Custom Alpha Strategy Implementation
------------------------------------


.. code-block:: python

   def custom_alpha_strategy(well_data):
       """Custom alpha strategy based on well deviation angle"""
       alpha_values = []
       
       for _, row in well_data.iterrows():
           dev_angle = row['Dev(deg)']
           
           if dev_angle < 30:  # Vertical wells
               alpha = 0.3
           elif dev_angle < 60:  # Inclined wells
               alpha = 0.5
           else:  # Horizontal wells
               alpha = 0.7
               
           alpha_values.append(alpha)
       
       return np.array(alpha_values)
   
   # Use custom alpha strategy
   custom_alpha = custom_alpha_strategy(X_train)

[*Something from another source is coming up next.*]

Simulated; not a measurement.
{"formula": "Ti4InC2Bi", "space_group": "P-6m2", "property": "plasma frequency and Fermi velocity", "method": {"name": "r²SCAN", "program": "The DFT code and BoltzTraP2 26.3.1", "known_error": "In our tests on 28 metals, its plasma frequencies missed the measured ones by 13% in the median and were mostly too high, most of all in the magnets Fe and FeSn, at 1.7 and 2.6 times the measured."}, "notes": ["BoltzTraP2 interpolated the bands from 340 irreducible k-points. The sums over the Fermi surface are at 300 K, without spin–orbit coupling. The plasma frequency is Drude's, unscreened. All electrons are taken to have one mean free path λ, which isn't calculated. Correlations that make electrons heavier are left out."], "structure": {"cell": {"a": 3.207, "c": 13.897}, "sites": [["Ti", "2g", 0, 0, 0.3282], ["Ti", "2h", "1/3", "2/3", 0.1729], ["In", "1a", 0, 0, 0], ["C", "2i", "2/3", "1/3", 0.2513], ["Bi", "1d", "1/3", "2/3", 0.5]], "relaxed_in": "r²SCAN", "starting_structure": "a calculated one from the Open Quantum Materials Database"}, "values": {"plasma_frequency_eV": 3.88, "rms_fermi_velocity_1e5_m_per_s": 4.88, "resistivity_times_mean_free_path_1e-16_ohm_m2": 17.1, "lowest_plasma_frequency_eV": 1.39, "highest_plasma_frequency_eV": 4.65, "resistivity_times_mean_free_path_along_best_axis_1e-16_ohm_m2": 12.1, "resistivity_times_mean_free_path_along_worst_axis_1e-16_ohm_m2": 103}, "ground_state": {"method": "r²SCAN", "program": "dft", "energy_above_hull_meV_per_atom": 49, "magnetic_order": "none"}, "notes_on_the_results": {"notes": ["The plasma frequency is 4.65 eV in the ab plane and 1.39 along c, with a root mean square of 3.88. On their own k-mesh, these sums have 0.37 states per eV and atom at the Fermi level.", "The resistivity times λ is 12.1 × 10⁻¹⁶ Ω m² in the ab plane and 103 along c, with a harmonic mean of 17.1."]}, "run_times": {"this_property": ["r²SCAN single point with band energies, 2 runs (8 atoms, 432 k-points): 18 s (bands at 81 k-points) and 23 s (bands at 132 k-points) on 4 vCPUs (AMD EPYC).", "r²SCAN single point with band energies, 3 runs (8 atoms, 432 k-points): from 13 s (bands at 340 k-points) to 16 s (bands at 320 k-points) on 16 vCPUs (AMD EPYC), summing to 45 s.", "BoltzTraP2, band interpolation and Boltzmann transport, 3 runs (8 atoms, 7 bands): from 6 s (81 irreducible k-points) to 6 s (340 irreducible k-points) on 4 vCPUs (AMD EPYC), summing to 18 s.", "Together these used 16 vCPU-minutes."]}}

Production Deployment Example
-----------------------------


.. code-block:: python

   import joblib
   from datetime import datetime
   
   # Save trained models for production use
   model_artifacts = {
       'xgb_model': best_xgb_model,
       'sindy_model': sindy_model,
       'pysr_model': pysr_model,
       'qlattice_model': best_model,
       'ensemble_model': ensemble_model,
       'scaler': scaler,
       'feature_names': X_train.columns.tolist(),
       'training_date': datetime.now().isoformat()
   }
   
   # Save to disk
   joblib.dump(model_artifacts, 'dft_models.pkl')
   
   # Load models for prediction
   loaded_models = joblib.load('dft_models.pkl')
   
   # Make predictions with loaded models
   def predict_critical_flow_rate(well_data, model_name='ensemble'):
       """Predict critical flow rate for new well data"""
       model = loaded_models[f'{model_name}_model']
       scaler = loaded_models['scaler']
       
       # Scale the data
       well_data_scaled = scaler.transform(well_data)
       
       # Make prediction
       prediction = model.predict(well_data_scaled)
       
       return prediction
   
   # Example usage
   new_well_data = X_test.iloc[:1]  # Single well
   prediction = predict_critical_flow_rate(new_well_data, 'xgb')
   print(f"Predicted critical flow rate: {prediction[0]:.4f}")


Batch Processing Example
------------------------


.. code-block:: python

   def batch_predict_critical_flow_rates(well_data_batch, model_name='ensemble'):
       """Process multiple wells in batch"""
       predictions = []
       
       for well_data in well_data_batch:
           prediction = predict_critical_flow_rate(well_data, model_name)
           predictions.append(prediction[0])
       
       return np.array(predictions)
   
   # Process multiple wells
   batch_wells = [X_test.iloc[i:i+1] for i in range(10)]
   batch_predictions = batch_predict_critical_flow_rates(batch_wells, 'xgb')
   
   print(f"Batch predictions: {batch_predictions}")


Performance Optimization
========================


Memory-Efficient Processing
---------------------------


.. code-block:: python

   def process_large_dataset(data_path, chunk_size=1000):
       """Process large datasets in chunks to manage memory"""
       results = []
       
       for chunk in pd.read_csv(data_path, chunksize=chunk_size):
           # Process chunk
           chunk_predictions = predict_critical_flow_rate(chunk, 'xgb')
           results.extend(chunk_predictions)
       
       return np.array(results)


Parallel Processing
-------------------


.. code-block:: python

   from joblib import Parallel, delayed
   
   def parallel_predict(well_data_list, model_name='xgb', n_jobs=4):
       """Parallel prediction for multiple wells"""
       predictions = Parallel(n_jobs=n_jobs)(
           delayed(predict_critical_flow_rate)(well_data, model_name)
           for well_data in well_data_list
       )
       
       return np.array(predictions)


This comprehensive tutorial provides complete examples for using all machine learning methods in the DFT Development framework, including XGBoost, PySINDy, PySR, and QLattice, with practical function calls and real-world usage scenarios.